Amazon Data Firehose example - Amazon Athena

Amazon Data Firehose example

When you use Firehose to deliver data to Amazon S3, the default configuration writes objects with keys that look like the following example:

s3://amzn-s3-demo-bucket/prefix/yyyy/MM/dd/HH/file.extension

To create an Athena table that finds the partitions automatically at query time, instead of having to add them to the AWS Glue Data Catalog as new data arrives, you can use partition projection.

The following CREATE TABLE example uses the default Firehose configuration.

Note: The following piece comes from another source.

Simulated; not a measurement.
{"step": "SiHF2* → SiF2* + H*", "face": "Mo₃Si(110)", "about": "Part of a network of reactions for the thermal atomic layer deposition of Mo3Si on itself. The slab was cut from the crystal at rev-vdW-DF2's lattice (a = 4.891 Å), and is 6.7 Å thick, with its lowest 44% of atoms held and Si outermost. In rev-vdW-DF2 it had the lowest surface energy of 15 endings of 5 low-index faces that aren't polar, each in its smallest cell, at chemical potentials midway between those of the film's equilibria with its two neighbouring solids. In rev-vdW-DF2's tests of this slab with Cl, CO and an adatom, a finer k-mesh than the energies' moved an energy of adsorption by up to 0.008 eV (0.5%), a wider cell (where the site was the same) by 0.005 eV (0.3%), and more held layers by 0.05 eV (3.1%), where the percentages are of those energies' mean size.", "method": "Plane-wave PAW DFT in our DFT code. rev-vdW-DF2 made the structures and vibrations, from starts that learned potentials proposed, and r²SCAN+rVV10, optB88-vdW and RPBE are single points on those structures. optB88-vdW is close kin to rev-vdW-DF2, so their agreement shows little, and RPBE has no dispersion, so it binds large fragments too weakly. A star marks what is adsorbed. Each fragment is alone in its cell on a clean face, where a film that grows is crowded and rough. Energies are electronic, with no zero-point energy unless they say so. The slab is Mo48Si24, with its lowest 32 atoms held, in a cell of 1.35 nm² by 22.5 Å, with a dipole correction. Its k-mesh is 2×2 shifted for structures and 3×3 shifted for energies, which are extrapolated from a Gaussian smearing of 0.2 eV. Each energy had a search for lower electronic states. rev-vdW-DF2's also tested for a magnet, and the other methods have spin only where it found one. Reactants and products are each at their lowest found, and apart, from runs that aren't among those timed here. Atoms count as bonded within 1.22 times the sum of their covalent radii plus 0.1 Å, and hollows of different stacking aren't told apart.", "search": "The learned potential PET-MAD began 18 scans and 40 guesses with the bonds half made, and refined the lowest, which it also tried at 24 other places. Another learned potential climbed from 32 copies of the lowest tops. DFT tried 3 of the lowest paths, and a lower one may exist. Moves between sites and conformers are taken to be faster than the step. One calculator jumped between all these structures, which is the likely cause of any warning on its trajectory's energy.", "known_errors": ["Against 15 barriers of small molecules on Ru, Rh, Ir and NiAl, derived from measurements (three are those of functionals that match molecular beams, one of them RPBE), the mean absolute error was 0.41 eV (46% of the mean size) in rev-vdW-DF2, 0.50 (55%) in r²SCAN+rVV10, 0.35 (39%) in optB88-vdW and 0.16 (18%) in RPBE. On average rev-vdW-DF2 put the 7 from the gas 0.56 eV (77%) too low, the 5 splittings on the surface 0.29 eV (31%) too low and the 3 recombinations 0.28 eV (22%) too high. In rev-vdW-DF2, 29 differences between them of over 0.2 eV (0.87 on average) were 58% off, and 86% had the right sign. So rev-vdW-DF2 missed our pass mark (0.2 eV and 25%, with differences under 50% off and 85% right in sign). RPBE met it. Trends between faces are barely tested. No measured case had a halogen, a precursor or a large ligand, or was on Mo or a silicide.", "A random 162 steps were searched again on PET-MAD alone, about three times as hard and from another seed. In rev-vdW-DF2 its top was over 0.1 eV lower (about 14% of a typical barrier) in 24, and that much higher in 11. Only 10 of the lower ones were converged saddles that lead to the products, and those were at most 0.5 eV lower.", "As a test of the program alone, VASP made r²SCAN+rVV10 single points on the same structures for 83 steps of smaller fragments without spin. Its barriers differed from our DFT code's by a mean 0.003 eV (0.5% of their mean size), and by at most 0.01."], "outcome": "The top is a saddle that was converged on DFT's forces, with a negative curvature along its mode. DFT relaxations from its two sides gave the structures before and after it.", "top_above_the_reactants_eV": {"rev-vdW-DF2": 0.4, "r²SCAN+rVV10": 0.49, "optB88-vdW": 0.38, "RPBE": 0.42, "range": "0.11 eV, 26% of their mean size (0.11 eV without RPBE)"}, "reaction_energy_eV": {"rev-vdW-DF2": 0.34, "r²SCAN+rVV10": 0.35, "optB88-vdW": 0.38, "RPBE": 0.39, "range": "0.05 eV, 14% of their mean size (0.04 eV without RPBE)", "signs": "agree"}, "rates": {"about": "By transition-state theory, at kT/h over the highest in free energy of the top and the two sides, with no tunnelling, diffusion or count of equivalent paths. Where two fragments meet, a constant is per site, and is to be multiplied by both coverages. The adsorbate's atoms vibrate harmonically on a rigid slab, with imaginary modes and those under 50 cm⁻¹ raised to that, which understates the entropy of what is loosely bound.", "°C": [200, 300, 400], "forward": {"rev-vdW-DF2_zero_point_change_to_the_top_eV": -0.05, "rev-vdW-DF2_prefactor_over_the_top_at_300_°C_per_s": "9.1e+12", "log10_rate_constant_per_s": {"rev-vdW-DF2": [9.2, 9.9, 10.4], "r²SCAN+rVV10": [8.2, 9.1, 9.7], "optB88-vdW": [9.4, 10.0, 10.5], "RPBE": [8.9, 9.7, 10.2], "range": [1.2, 0.9, 0.8], "range_without_RPBE": [1.2, 0.9, 0.8]}}, "backward": {"rev-vdW-DF2_zero_point_change_to_the_top_eV": -0.02, "rev-vdW-DF2_prefactor_over_the_top_at_300_°C_per_s": "4.1e+12", "log10_rate_constant_per_s": {"rev-vdW-DF2": [12.2, 12.3, 12.4], "r²SCAN+rVV10": [11.4, 11.6, 11.8], "optB88-vdW": [12.9, 12.9, 12.9], "RPBE": [12.5, 12.5, 12.6], "range": [1.5, 1.3, 1.1], "range_without_RPBE": [1.5, 1.3, 1.1]}}}, "in_rev-vdW-DF2": {"apart": {"SiHF2*": "Si to 2 Mo and 2 Si; H to 1 Mo", "SiF2*": "Si to 1 Mo and 1 Si", "H*": "H to 3 Mo"}, "along_the_path": {"before": {"eV_against_the_top_on_the_structures_mesh": -0.39, "parting_Si2–H3_Å": 1.71, "bonded": "Si to 2 Mo and 2 Si; H to 1 Mo"}, "top": {"eV_against_the_top_on_the_structures_mesh": 0.0, "parting_Si2–H3_Å": 2.81, "bonded": "Si to 1 Mo and 1 Si; H to 1 Mo"}, "after": {"eV_against_the_top_on_the_structures_mesh": -0.04, "parting_Si2–H3_Å": 3.06, "bonded": "Si to 1 Mo and 1 Si; H to 1 Mo"}}, "at_the_top": {"bonds_to_the_slab_Å": {"Si2–Mo(s)": [2.4], "Si2–Si(s)": [2.8], "H3–Mo(s)": [1.74]}, "own_bonds_Å": {"F1–Si2": 1.61, "Si2–F4": 1.61}, "bader_charge_e": -0.38, "bader_charges_e": {"F1": -0.85, "Si2": 1.65, "H3": -0.32, "F4": -0.86}, "work_function_eV": {"clean": 4.7, "with_it": 5.11}, "d_band_centre_of_the_bonded_atoms_when_clean_eV": -0.28, "largest_move_of_a_slab_atom_Å": 0.16, "wavenumbers_cm-1": "28i 48 71 169 197 230 379 489 520 822 840 1721", "structure_Å": "F1 0.00 0.00 2.95; Si2 0.74 -0.93 1.86; H3 -2.00 -0.77 1.27; F4 1.20 -2.14 2.82; Mo(s) 1.25 -0.54 -0.45; Si(s) -0.27 -2.74 -0.02; Mo(s) -1.95 -0.83 -0.47"}}, "run_times": ["a search for a fragment's poses with the learned potential PET-MAD (76 atoms): 439 s on 16 vCPUs (AMD EPYC).", "a search for a step's saddles with the learned potential PET-MAD (76 atoms): 718 s on 16 vCPUs (AMD EPYC).", "rev-vdW-DF2 search for a saddle and its ends in our DFT code, with the learned potential PET-MAD choosing the steps (76 atoms): 756 s on 16 vCPUs (AMD EPYC).", "rev-vdW-DF2 relaxation of a slab in our DFT code (72 atoms): 31 s on 16 vCPUs (AMD EPYC).", "rev-vdW-DF2 single point on a slab in our DFT code, with a search for lower electronic states, 3 runs (72 to 76 atoms): 19 to 366 s each on 16 vCPUs (AMD EPYC).", "r²SCAN+rVV10 single point on a slab in our DFT code, with a search for lower electronic states, 2 runs (72 to 76 atoms): 95 to 182 s each on 16 vCPUs (AMD EPYC).", "optB88-vdW single point on a slab in our DFT code, with a search for lower electronic states, 2 runs (72 to 76 atoms): 30 to 80 s each on 16 vCPUs (AMD EPYC).", "RPBE single point on a slab in our DFT code, with a search for lower electronic states, 2 runs (72 to 76 atoms): 39 to 64 s each on 16 vCPUs (AMD EPYC).", "searches for saddles and their ends with a learned potential, and not DFT (76 atoms): 32 s on one shared H100.", "rev-vdW-DF2 force constants of an adsorbate by finite differences in our DFT code (76 atoms): 387 s on 16 vCPUs (AMD EPYC)."]}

["Ga", 0.6667, 0.6667, 0.4403], ["Ga", 0.8333, 1.0, 0.4403], ["Ga", 0.6667, 0.1667, 0.4403], ["Ga", 0.8333, 0.5, 0.4403], ["Ga", 0.0, 0.8333, 0.4403], ["Ga", 1.0, 0.3333, 0.4403], ["N", 0.0, 0.5, 0.4264], ["N", 0.1667, 0.8333, 0.4264], ["N", 0.0, 0.0, 0.4264], ["N", 0.1667, 0.3333, 0.4264], ["N", 0.3333, 0.6667, 0.4264], ["N", 0.3333, 0.1667, 0.4264], ["N", 0.5, 0.5, 0.4264], ["N", 0.6667, 0.8333, 0.4264], ["N", 0.5, 0.0, 0.4264], ["N", 0.6667, 0.3333, 0.4264], ["N", 0.8333, 0.6667, 0.4264], ["N", 0.8333, 0.1667, 0.4264], ["Ga", 0.0, 0.5, 0.3839], ["Ga", 0.1667, 0.8333, 0.3839], ["Ga", 0.0, 0.0, 0.3839], ["Ga", 0.1667, 0.3333, 0.3839], ["Ga", 0.3333, 0.6667, 0.3839], ["Ga", 0.3333, 0.1667, 0.3839], ["Ga", 0.5, 0.5, 0.3839], ["Ga", 0.6667, 0.8333, 0.3839], ["Ga", 0.5, 0.0, 0.3839], ["Ga", 0.6667, 0.3333, 0.3839], ["Ga", 0.8333, 0.6667, 0.3839], ["Ga", 0.8333, 0.1667, 0.3839], ["N", 0.1667, 0.6667, 0.37], ["N", 0.3333, 1.0, 0.37], ["N", 0.1667, 0.1667, 0.37], ["N", 0.3333, 0.5, 0.37], ["N", 0.5, 0.8333, 0.37], ["N", 0.5, 0.3333, 0.37], ["N", 0.6667, 0.6667, 0.37], ["N", 0.8333, 1.0, 0.37], ["N", 0.6667, 0.1667, 0.37], ["N", 0.8333, 0.5, 0.37], ["N", 0.0, 0.8333, 0.37], ["N", 1.0, 0.3333, 0.37], ["H", 0.3333, 1.0, 0.3478], ["H", 0.1667, 0.1667, 0.3478], ["H", 0.3333, 0.5, 0.3478], ["H", 0.5, 0.8333, 0.3478], ["H", 0.6667, 0.6667, 0.3478], ["H", 0.6667, 0.1667, 0.3478], ["H", 0.8333, 0.5, 0.3478], ["H", 0.0, 0.8333, 0.3478], ["H", 1.0, 0.3333, 0.3478], ["Ga", 0.999, 0.498, 0.9983], ["Ga", 0.1623, 0.8274, 0.0004], ["Ga", 0.9969, 0.9913, 0.9993], ["Ga", 0.1596, 0.3285, 0.0004], ["Ga", 0.3315, 0.6612, 0.0008], ["Ga", 0.3287, 0.1666, 0.9984], ["Ga", 0.496, 0.4944, 0.0013], ["Ga", 0.6652, 0.8298, 0.0019], ["Ga", 0.5048, 0.0003, 0.9985], ["Ga", 0.6606, 0.3292, 0.0018], ["Ga", 0.8321, 0.6645, 0.0008], ["Ga", 0.8348, 0.1649, 0.0007], ["N", 0.1651, 0.6621, 0.0142], ["N", 0.3347, 0.0002, 0.0112], ["N", 0.162, 0.1616, 0.0133], ["N", 0.3304, 0.4939, 0.0147], ["N", 0.4974, 0.832, 0.0137], ["N", 0.4938, 0.3283, 0.0146], ["N", 0.6624, 0.6614, 0.0144], ["N", 0.8342, 0.9973, 0.0142], ["N", 0.6673, 0.1654, 0.0143], ["N", 0.8309, 0.4957, 0.0135], ["N", 0.998, 0.8293, 0.0151], ["N", 0.9969, 0.3325, 0.0142], ["Ga", 0.166, 0.6656, 0.0562], ["Ga", 0.334, 0.0004, 0.0552], ["Ga", 0.166, 0.1659, 0.0559], ["Ga", 0.3328, 0.4992, 0.0567], ["Ga", 0.4992, 0.8334, 0.0562], ["Ga", 0.4986, 0.3325, 0.0567], ["Ga", 0.6662, 0.6658, 0.0567], ["Ga", 0.8344, 0.0001, 0.0564], ["Ga", 0.6669, 0.1663, 0.0565], ["Ga", 0.8339, 0.4997, 0.0561], ["Ga", 0.9998, 0.8332, 0.0567], ["Ga", 0.9997, 0.3338, 0.0563], ["N", 0.0, 0.5, 0.0703], ["N", 0.1667, 0.8333, 0.0703], ["N", 0.0, 0.0, 0.0703], ["N", 0.1667, 0.3333, 0.0703], ["N", 0.3333, 0.6667, 0.0703], ["N", 0.3333, 0.1667, 0.0703], ["N", 0.5, 0.5, 0.0703], ["N", 0.6667, 0.8333, 0.0703], ["N", 0.5, 0.0, 0.0703], ["N", 0.6667, 0.3333, 0.0703], ["N", 0.8333, 0.6667, 0.0703], ["N", 0.8333, 0.1667, 0.0703], ["Ga", 0.0, 0.5, 0.1129], ["Ga", 0.1667, 0.8333, 0.1129], ["Ga", 0.0, 0.0, 0.1129], ["Ga", 0.1667, 0.3333, 0.1129], ["Ga", 0.3333, 0.6667, 0.1129], ["Ga", 0.3333, 0.1667, 0.1129], ["Ga", 0.5, 0.5, 0.1129], ["Ga", 0.6667, 0.8333, 0.1129], ["Ga", 0.5, 0.0, 0.1129], ["Ga", 0.6667, 0.3333, 0.1129], ["Ga", 0.8333, 0.6667, 0.1129], ["Ga", 0.8333, 0.1667, 0.1129], ["N", 0.1667, 0.6667, 0.1268], ["N", 0.3333, 1.0, 0.1268], ["N", 0.1667, 0.1667, 0.1268], ["N", 0.3333, 0.5, 0.1268], ["N", 0.5, 0.8333, 0.1268], ["N", 0.5, 0.3333, 0.1268], ["N", 0.6667, 0.6667, 0.1268], ["N", 0.8333, 1.0, 0.1268], ["N", 0.6667, 0.1667, 0.1268], ["N", 0.8333, 0.5, 0.1268], ["N", 0.0, 0.8333, 0.1268], ["N", 1.0, 0.3333, 0.1268], ["Ga", 0.1667, 0.6667, 0.1693], ["Ga", 0.3333, 1.0, 0.1693], ["Ga", 0.1667, 0.1667, 0.1693], ["Ga", 0.3333, 0.5, 0.1693], ["Ga", 0.5, 0.8333, 0.1693], ["Ga", 0.5, 0.3333, 0.1693], ["Ga", 0.6667, 0.6667, 0.1693], ["Ga", 0.8333, 1.0, 0.1693], ["Ga", 0.6667, 0.1667, 0.1693], ["Ga", 0.8333, 0.5, 0.1693], ["Ga", 0.0, 0.8333, 0.1693], ["Ga", 1.0, 0.3333, 0.1693], ["N", 0.0, 0.5, 0.1832], ["N", 0.1667, 0.8333, 0.1832], ["N", 0.0, 0.0, 0.1832], ["N", 0.1667, 0.3333, 0.1832], ["N", 0.3333, 0.6667, 0.1832], ["N", 0.3333, 0.1667, 0.1832], ["N", 0.5, 0.5, 0.1832], ["N", 0.6667, 0.8333, 0.1832], ["N", 0.5, 0.0, 0.1832], ["N", 0.6667, 0.3333, 0.1832], ["N", 0.8333, 0.6667, 0.1832], ["N", 0.8333, 0.1667, 0.1832], ["Ga", 0.0, 0.5, 0.2257], ["Ga", 0.1667, 0.8333, 0.2257], ["Ga", 0.0, 0.0, 0.2257], ["Ga", 0.1667, 0.3333, 0.2257], ["Ga", 0.3333, 0.6667, 0.2257], ["Ga", 0.3333, 0.1667, 0.2257], ["Ga", 0.5, 0.5, 0.2257], ["Ga", 0.6667, 0.8333, 0.2257], ["Ga", 0.5, 0.0, 0.2257], ["Ga", 0.6667, 0.3333, 0.2257], ["Ga", 0.8333, 0.6667, 0.2257], ["Ga", 0.8333, 0.1667, 0.2257], ["N", 0.1667, 0.6667, 0.2396], ["N", 0.3333, 1.0, 0.2396], ["N",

CREATE EXTERNAL TABLE my_ingested_data ( ... ) ... PARTITIONED BY ( datehour STRING ) LOCATION "s3://amzn-s3-demo-bucket/prefix/" TBLPROPERTIES ( "projection.enabled" = "true", "projection.datehour.type" = "date", "projection.datehour.format" = "yyyy/MM/dd/HH", "projection.datehour.range" = "2021/01/01/00,NOW", "projection.datehour.interval" = "1", "projection.datehour.interval.unit" = "HOURS", "storage.location.template" = "s3://amzn-s3-demo-bucket/prefix/${datehour}/" )

The TBLPROPERTIES clause in the CREATE TABLE statement tells Athena the following:

  • Use partition projection when querying the table

  • The partition key datehour is of type date (which includes an optional time)

  • How the dates are formatted

  • The range of date times. Note that the values must be separated by a comma, not a hyphen.

  • Where to find the data on Amazon S3.

When you query the table, Athena calculates the values for datehour and uses the storage location template to generate a list of partition locations.